Trump Claims the Cards, Vance Counts the Chips: Dissonance at the Heart of US-Iran Nuclear Talks
Vice President Vance says Washington and Tehran are close to an agreement on Iran's nuclear programme — but the President's public posture suggests a negotiation still very much in flux, raising questions about who speaks for American policy and on what terms.
US Vice President JD Vance told reporters on Thursday that Washington and Tehran had not yet finalized an agreement on Iran's nuclear programme — but that the two sides appeared, in his assessment, "very close." The remarks, delivered at the White House alongside Israeli Prime Minister Benjamin Netanyahu, represented the clearest official confirmation to date that the Trump administration's back-channel negotiations with Iran have progressed beyond preliminary posturing into substantive discussion of specific constraints on Tehran's nuclear activities. The Vice President's framing was deliberately calibrated: progress is real, a deal is not yet done, and the outcome remains conditional on terms that have not been publicly disclosed.
The same day, President Trump offered a more assertively confident assessment. Speaking to journalists, the President declared that the United States "holds all the cards" in any negotiation with Iran — a characterisation that appeared designed to project strength but that sits uneasily alongside the more measured tone from his own Vice President. The dissonance is not merely rhetorical. It points to a substantive ambiguity at the core of the administration's approach: is this a negotiation in which Washington can dictate terms, or one in which both sides are making concessions to reach a mutually acceptable arrangement?
A Deal in Formation
The public record of this round of US-Iran contact is sparse but suggestive. The administration has not publicly confirmed the existence of direct talks; what is known comes largely from Iranian state media, from reporting by regional outlets including Middle East Eye, and from statements by administration officials — sometimes conflicting — made on the margins of other events.

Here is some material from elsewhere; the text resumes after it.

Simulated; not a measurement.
{"material": "amorphous B₀.₆Ta₀.₄O₁.₉ on GaN", "family": "amorphous insulators on GaN and silicon carbide", "design": {"channel": "GaN", "host": "B", "guest": "Ta", "share": 0.4, "nitrogen": 0}, "what": "one cell of amorphous B₀.₆Ta₀.₄O₁.₉", "formula": "Ta16B24O76", "method": "Quenched from the melt with the learned potential PET-MAD, which also gave the vibrations, and relaxed with its cell in r²SCAN (our DFT code). The gap with vibrations is from one snapshot, so its difference from the gap at rest is noisy. A gap is at Γ. It passes over one filled level for every 20 anions, and up to as many empty ones that are spread over fewer than ten atoms. The optical permittivity is from r²SCAN in VASP.", "check_against_measurements": {"summary": "Barriers for holes were compared with 18 photoemission values from three groups, mostly of simple oxides on GaN. A change of insulator within one group's values was 0.63 eV off, against 1.03 eV for predicting no change, but among the metal oxides alone it was hardly better than predicting no change. Barriers for electrons failed the same check (1.6 eV off, no better than no change), and oxynitrides, the interface's own dipole and the other properties are unchecked.", "properties": {"barrier for holes": {"bar": "missed, with an error in a change of 0.63 eV, where 0.5 was allowed and predicting no change gives 1.03", "least_change_taken_as_resolved": "0.65 eV"}}, "failed": {"barrier for electrons": "an error in a change of 1.63 eV, against a bar of 0.50 and 1.60 for predicting no change"}}, "known_limit": "Against 12 measured cases on GaN and SiC, ten of this method's conduction edges were within about 0.8 eV, as often high as low. MgO's was about 3 eV too low, and that of an oxide of Al and Ti 1.5 eV too high. So a change in the barrier for electrons between insulators was no better than predicting none.", "caveats": ["By our own rule, a cell is partly crystallised if its cations' strongest Bragg peak is over half a perfect crystal's. Glassy ones have 0.15 to 0.4 of it, and some lie between.", "The hybrid's gaps of these glasses can miss those of real films by about 2 eV either way. Silica's is 9.9 eV against a measured 8.9 (Afanas'ev and Stesmans, 2000), and MgO's barriers on GaN are 2.3 eV for holes and 0.1 for electrons, against a measured 1.2 and 2.8 (Supardan and colleagues, 2019)."], "quench_ps": 13.8, "partly_crystallised": false, "density_g_cm3": 4.397, "optical_permittivity_zz": 2.995, "gap_ev": {"r2scan": 4.245, "hse06": 5.346, "dielectric_dependent_pbe0": 6.926, "dielectric_dependent_pbe0_with_vibrations": 6.663}, "cations": {"B": {"anions_around": 3.0, "median_bond_angstrom": 1.362}, "Ta": {"anions_around": 5.375, "median_bond_angstrom": 1.931}}, "largest_force_left_ev_angstrom": 0.04, "structure_from_learned_potential": {"lattice_angstrom": [[11.712, 0.0, 0.0], [0.0, 11.712, 0.0], [0.0, 0.0, 11.712]], "sites_fractional": [["O", 0.5181, 0.6495, 0.3879], ["O", 0.6728, 0.2076, 0.933], ["O", 0.4406, 0.0605, 0.4034], ["O", 0.3418, 0.2374, 0.2346], ["O", 0.4626, 0.1117, 0.9007], ["O", 0.5332, 0.9627, 0.5509], ["O", 0.1575, 0.9978, 0.0167], ["Ta", 0.86, 0.4131, 0.9649], ["O", 0.2032, 0.5015, 0.8674], ["O", 0.6951, 0.0446, 0.047], ["O", 0.5165, 0.7302, 0.8064], ["O", 0.0104, 0.3719, 0.4106], ["O", 0.1252, 0.487, 0.6064], ["O", 0.3912, 0.7284, 0.9623], ["B", 0.2087, 0.447, 0.5352], ["O", 0.3019, 0.5138, 0.5217], ["Ta", 0.5413, 0.4586, 0.9978], ["B", 0.1449, 0.7187, 0.9517], ["O", 0.3297, 0.5251, 0.3025], ["O", 0.5287, 0.8512, 0.0299], ["O", 0.073, 0.0989, 0.7102], ["Ta", 0.0033, 0.6033, 0.1799], ["Ta", 0.4842, 0.318, 0.2212], ["B", 0.3497, 0.988, 0.4022], ["Ta", 0.7489, 0.211, 0.4904], ["O", 0.7745, 0.5925, 0.4618], ["B", 0.6174, 0.7408, 0.7497], ["O", 0.8757, 0.2633, 0.0557], ["O", 0.3512, 0.8907, 0.3397], ["B", 0.8111, 0.8609, 0.6091], ["B", 0.9381, 0.8302, 0.7748], ["B", 0.2161, 0.9002, 0.0317], ["O", 0.949, 0.5739, 0.3253], ["O", 0.9492, 0.0008, 0.293], ["O", 0.6921, 0.2922, 0.6222], ["O", 0.7346, 0.9428, 0.5694], ["B", 0.8337, 0.0269, 0.3046], ["O", 0.9111, 0.5053, 0.1025], ["O", 0.7468, 0.8276, 0.0628], ["O", 0.6815, 0.7663, 0.4178], ["Ta", 0.9426, 0.1947, 0.7314], ["O", 0.9332, 0.8192, 0.8919], ["B", 0.5285, 0.0549, 0.4776], ["O", 0.8347, 0.7632, 0.5499], ["O", 0.9599, 0.7558, 0.1534], ["B", 0.762, 0.7068, 0.476], ["O", 0.0866, 0.1857, 0.4124], ["O", 0.7763, 0.3537, 0.4156], ["O", 0.1827, 0.7413, 0.8436], ["Ta", 0.6236, 0.9165, 0.1503], ["B", 0.299, 0.4381, 0.8919], ["B", 0.6256, 0.9063, 0.5924], ["B", 0.1449, 0.8032, 0.7544], ["O", 0.0868, 0.6202, 0.9828], ["O", 0.5489, 0.4061, 0.8428], ["O", 0.2774, 0.717, 0.2798], ["O", 0.6988, 0.5037, 0.7127], ["Ta", 0.4383, 0.5153, 0.4314], ["O", 0.2507, 0.1743, 0.0696], ["O", 0.5719, 0.8014, 0.257], ["B", 0.2143, 0.0993, 0.9878], ["Ta", 0.5552, 0.1476, 0.0314], ["O", 0.0342, 0.8003, 0.7173], ["O", 0.4776, 0.2931, 0.043], ["O", 0.8839, 0.0822, 0.8373], ["O", 0.0254, 0.4327, 0.9332], ["B", 0.2558, 0.8262, 0.3118], ["B", 0.4159, 0.8287, 0.0162], ["O", 0.7047, 0.4263, 0.0121], ["O", 0.0569, 0.9841, 0.5152], ["O", 0.8628, 0.2918, 0.8433], ["O", 0.6066, 0.14, 0.4763], ["O", 0.852, 0.8789, 0.716], ["Ta", 0.3658, 0.1912, 0.7942], ["O", 0.1585, 0.5698, 0.204], ["B", 0.0996, 0.2982, 0.4324], ["O", 0.2152, 0.8783, 0.6971], ["Ta", 0.8833, 0.4721, 0.4407], ["O", 0.3762, 0.4791, 0.9655], ["O", 0.831, 0.5388, 0.8605], ["Ta", 0.8961, 0.8583, 0.0429], ["O", 0.2539, 0.015, 0.4652], ["O", 0.3311, 0.9027, 0.049], ["O", 0.1983, 0.3436, 0.4785], ["O", 0.4764, 0.2579, 0.6954], ["O", 0.7486, 0.9664, 0.2546], ["Ta", 0.0949, 0.0265, 0.3595], ["O", 0.3019, 0.1121, 0.6654], ["O", 0.8684, 0.1667, 0.5951], ["B", 0.0283, 0.4293, 0.6347], ["O", 0.1501, 0.8736, 0.3165], ["Ta", 0.1784, 0.016, 0.6213], ["O", 0.5209, 0.4645, 0.1633], ["O", 0.717, 0.6902, 0.7842], ["O", 0.5121, 0.4829, 0.5767], ["O", 0.5629, 0.6161, 0.9677], ["O", 0.9078, 0.0133, 0.0515], ["B", 0.7483, 0.5761, 0.787], ["B", 0.5885, 0.7371, 0.352], ["Ta", 0.5822, 0.3889, 0.6868], ["B", 0.4931, 0.6908, 0.9138], ["O", 0.0298, 0.3287, 0.6903], ["B", 0.1046, 0.5133, 0.925], ["O", 0.8107, 0.1189, 0.373], ["O", 0.511, 0.0323, 0.1455], ["O", 0.603, 0.2219, 0.1968], ["O", 0.4948, 0.3774, 0.3757], ["O", 0.9258, 0.4748, 0.5957], ["O", 0.1541, 0.7991, 0.0348], ["Ta", 0.8167, 0.1419, 0.9732], ["B", 0.2564, 0.6037, 0.2623], ["O", 0.311, 0.3354, 0.836], ["O", 0.1993, 0.0895, 0.2466], ["B", 0.2628, 0.1653, 0.186], ["O", 0.6127, 0.8091, 0.6551], ["O", 0.2343, 0.1211, 0.8783]]}, "structure_after_r2scan": {"lattice_angstrom": [[12.043, -0.296, -0.148], [-0.296, 11.516, 0.366], [-0.148, 0.366, 11.922]], "sites_fractional": [["O", 0.5332, 0.6406, 0.4003], ["O", 0.6637, 0.2102, 0.9218], ["O", 0.4213, 0.0792, 0.4266], ["O", 0.3385, 0.2384, 0.2189], ["O", 0.4535, 0.1027, 0.9162], ["O", 0.5401, 0.9543, 0.5262], ["O", 0.1759, 0.962, 0.0398], ["Ta", 0.8564, 0.4189, 0.966], ["O", 0.1975, 0.4851, 0.8764], ["O", 0.6942, 0.0487, 0.0473], ["O", 0.5227, 0.7231, 0.7743], ["O", 0.0089, 0.3832, 0.4135], ["O", 0.1438, 0.4856, 0.605], ["O", 0.4122, 0.7504, 0.9271], ["B", 0.2176, 0.4387, 0.5383], ["O", 0.3201, 0.4914, 0.5284], ["Ta", 0.5451, 0.4645, 0.9774], ["B", 0.161, 0.7014, 0.9624], ["O", 0.3318, 0.5428, 0.3124], ["O", 0.5476, 0.8477, 0.0342], ["O", 0.0624, 0.1079, 0.7175], ["Ta", 0.012, 0.6075, 0.1693], ["Ta", 0.4809, 0.3208, 0.2046], ["B", 0.3306, 0.0043, 0.426], ["Ta", 0.7485, 0.2063, 0.4909], ["O", 0.7972, 0.6093, 0.4582], ["B", 0.6194, 0.7219, 0.7177], ["O", 0.8572, 0.2675, 0.0572], ["O", 0.3307, 0.9029, 0.3726], ["B", 0.8117, 0.8737, 0.6071], ["B", 0.9214, 0.8335, 0.7855], ["B", 0.246, 0.8733, 0.0433], ["O", 0.945, 0.5771, 0.3071], ["O", 0.9398, 0.0036, 0.2988], ["O", 0.6754, 0.2498, 0.623], ["O", 0.7374, 0.9572, 0.564], ["B", 0.8309, 0.035, 0.3125], ["O", 0.9108, 0.5161, 0.0907], ["O", 0.7581, 0.8306, 0.0928], ["O", 0.6913, 0.7725, 0.4157], ["Ta", 0.938, 0.2027, 0.7361], ["O", 0.9104, 0.8303, 0.9002], ["B", 0.5258, 0.0584, 0.4651], ["O", 0.8423, 0.7844, 0.5465], ["O", 0.9866, 0.7656, 0.1386], ["B", 0.7761, 0.7215, 0.4739], ["O", 0.0733, 0.196, 0.3993], ["O", 0.7783, 0.3612, 0.4309], ["O", 0.1743, 0.742, 0.8541], ["Ta", 0.6287, 0.9175, 0.1583], ["B", 0.2981, 0.4327, 0.8866], ["B", 0.632, 0.9047, 0.5708], ["B", 0.1251, 0.8047, 0.7695], ["O", 0.0981, 0.6005, 0.9933], ["O", 0.5563, 0.4233, 0.825], ["O", 0.255, 0.726, 0.3129], ["O", 0.7253, 0.4659, 0.6931], ["Ta", 0.4431, 0.5032, 0.4287], ["O", 0.2403, 0.1604, 0.0691], ["O", 0.5694, 0.7999, 0.2648], ["B", 0.2157, 0.0732, 0.9992], ["Ta", 0.5557, 0.1501, 0.0306], ["O", 0.0147, 0.7943, 0.7423], ["O", 0.4781, 0.295, 0.028], ["O", 0.8678, 0.0839, 0.8345], ["O", 0.0207, 0.4176, 0.944], ["B", 0.2372, 0.835, 0.3436], ["B", 0.4395, 0.8298, 0.0048], ["O", 0.7027, 0.4337, 0.0023], ["O", 0.0411, 0.9985, 0.5237], ["O", 0.8586, 0.2919, 0.8491], ["O", 0.6081, 0.1404, 0.4448], ["O", 0.8428, 0.8816, 0.7168], ["Ta", 0.3556, 0.1828, 0.8076], ["O", 0.1572, 0.5714, 0.221], ["B", 0.0913, 0.3057, 0.4302], ["O", 0.188, 0.8859, 0.7054], ["Ta", 0.8906, 0.484, 0.4384], ["O", 0.3833, 0.4835, 0.9412], ["O", 0.8364, 0.5351, 0.844], ["Ta", 0.8966, 0.8708, 0.0484], ["O", 0.2358, 0.0329, 0.4789], ["O", 0.3574, 0.8931, 0.0463], ["O", 0.1906, 0.3399, 0.4812], ["O", 0.4774, 0.2425, 0.721], ["O", 0.7422, 0.9798, 0.2638], ["Ta", 0.0828, 0.0337, 0.3677], ["O", 0.2867, 0.1231, 0.6759], ["O", 0.8718, 0.1827, 0.5982], ["B", 0.0393, 0.443, 0.6322], ["O", 0.1345, 0.8782, 0.3452], ["Ta", 0.16, 0.0292, 0.6301], ["O", 0.5165, 0.47, 0.1411], ["O", 0.7077, 0.6579, 0.7489], ["O", 0.5262, 0.4507, 0.5655], ["O", 0.5662, 0.627, 0.9501], ["O", 0.909, 0.029, 0.0475], ["B", 0.756, 0.552, 0.7616], ["B", 0.5965, 0.7355, 0.3596], ["Ta", 0.5907, 0.3647, 0.6842], ["B", 0.5012, 0.6982, 0.885], ["O", 0.0217, 0.3464, 0.7002], ["B", 0.1049, 0.495, 0.9351], ["O", 0.8178, 0.1252, 0.3803], ["O", 0.5184, 0.0276, 0.149], ["O", 0.5969, 0.2292, 0.1868], ["O", 0.4885, 0.3768, 0.3557], ["O", 0.9499, 0.5002, 0.5844], ["O", 0.2004, 0.7607, 0.0496], ["Ta", 0.8076, 0.1501, 0.9643], ["B", 0.2487, 0.6141, 0.282], ["O", 0.3046, 0.3279, 0.8361], ["O", 0.1876, 0.0947, 0.2534], ["B", 0.2544, 0.1628, 0.184], ["O", 0.6253, 0.7969, 0.6248], ["O", 0.2323, 0.0928, 0.889]]}, "run_times": ["r²SCAN and HSE06 on the channel's crystal in our DFT code (4 atoms): 11 s on 16 vCPUs (Intel Xeon).", "melt, quench and vibrations of the glass with PET-MAD, 6 runs (116 atoms): 1,143 to 2,749 s each on 4 vCPUs (AMD EPYC, Intel Xeon).", "r²SCAN relaxation of the glass in our DFT code, 6 runs (116 atoms): 215 to 746 s each on 16 vCPUs (AMD EPYC, Intel Xeon).", "levels of the glass in our DFT code, once with HSE06 and twice with dielectric-dependent PBE0, 6 runs (116 atoms): 225 to 488 s each on 16 vCPUs (AMD EPYC, Intel Xeon).", "melt and quench of the insulator on the channel with PET-MAD, 10 runs (293 atoms): 819 to 2,374 s each on 16 vCPUs (AMD EPYC, Intel Xeon).", "r²SCAN relaxation of the stack in our DFT code, 10 runs (383 atoms): 414 to 1,333 s each on 16 vCPUs (AMD EPYC, Intel Xeon)."]}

Vance's remarks on Thursday represent the most direct admission yet that talks are ongoing and have reached an advanced stage.

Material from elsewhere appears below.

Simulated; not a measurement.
{"formula": "Sc3Au2Zn2", "space_group": "Cmmm", "property": "plasma frequency and Fermi velocity", "method": {"name": "r²SCAN", "program": "The DFT code and BoltzTraP2 26.3.1", "known_error": "In our tests on 28 metals, its plasma frequencies missed the measured ones by 13% in the median and were mostly too high, most of all in the magnets Fe and FeSn, at 1.7 and 2.6 times the measured."}, "notes": ["BoltzTraP2 interpolated the bands from 1911 irreducible k-points. The sums over the Fermi surface are at 300 K, without spin–orbit coupling. The plasma frequency is Drude's, unscreened. All electrons are taken to have one mean free path λ, which isn't calculated. Correlations that make electrons heavier are left out."], "structure": {"cell": {"a": 4.039, "b": 19.349, "c": 3.275}, "sites": [["Sc", "2a", 0, 0, 0], ["Sc", "4i", 0, 0.1585, 0], ["Au", "4j", 0, 0.4224, 0.5], ["Zn", "4j", 0, 0.284, 0.5]], "relaxed_in": "r²SCAN", "starting_structure": "a calculated one from the Alexandria database"}, "values": {"plasma_frequency_eV": 4.65, "rms_fermi_velocity_1e5_m_per_s": 4.33, "resistivity_times_mean_free_path_1e-16_ohm_m2": 10.7, "lowest_plasma_frequency_eV": 3.26, "highest_plasma_frequency_eV": 5.55, "resistivity_times_mean_free_path_along_best_axis_1e-16_ohm_m2": 8.22, "resistivity_times_mean_free_path_along_worst_axis_1e-16_ohm_m2": 18.5}, "ground_state": {"method": "r²SCAN", "program": "dft", "energy_above_hull_meV_per_atom": 98, "magnetic_order": "none"}, "notes_on_the_results": {"notes": ["The plasma frequency is 5.55 eV along c, 4.86 along a and 3.26 along b, with a root mean square of 4.65. On their own k-mesh, these sums have 0.81 states per eV and atom at the Fermi level.", "The resistivity times λ is 8.22 × 10⁻¹⁶ Ω m² along c, 9.61 along a and 18.5 along b, with a harmonic mean of 10.7."]}, "run_times": {"this_property": ["r²SCAN single point with band energies (7 atoms, 320 k-points, bands at 113 k-points): 23 s on 4 vCPUs (Intel Xeon).", "r²SCAN single point with band energies, 7 runs (7 atoms, 320 k-points): from 5 s (bands at 292 k-points) to 16 s (bands at 956 k-points) on 16 vCPUs, summing to 78 s.", "BoltzTraP2, band interpolation and Boltzmann transport, 4 runs (7 atoms, 7 bands): from 6 s (113 irreducible k-points) to 21 s (1,911 irreducible k-points) on 4 vCPUs (AMD EPYC), summing to 42 s.", "Together these used 25 vCPU-minutes."]}}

According to statements attributed to the Vice President by multiple outlets, a prospective agreement would "set back" Iran's nuclear programme over the "long term." The phrasing is notable: it implies incremental restriction rather than permanent dismantlement, and it sidesteps the more absolute formulations — zero enrichment, total verification — that US officials have used in the past. Whether that calibrated language reflects a genuine shift in US objectives or simply a diplomatic softening ahead of a final push remains unclear from the public record.
Iran's own public position has been consistent in its demands: sanctions relief, recognition of its right to civilian nuclear activity, and the restoration of the 2015 Joint Comprehensive Plan of Action — the agreement the Trump administration withdrew from in 2018. What concessions Tehran has offered in return, and whether those concessions include verifiable caps on enrichment levels or stockpile reductions, have not been disclosed by either side. The sources reviewed do not provide detail on the specific terms under discussion.
The Leverage Question
Trump's insistence that the United States holds "all the cards" is the kind of statement that plays well to a domestic audience but carries risks in a negotiation where the other party is listening. Iran knows its own constraints. It knows that the Trump administration's desire for a deal — any deal that can be presented as a success — is itself a form of leverage. Tehran's calculus is straightforward: how much is Washington willing to give to avoid the military confrontation it has periodically threatened, and to secure a diplomatic win before the midterms?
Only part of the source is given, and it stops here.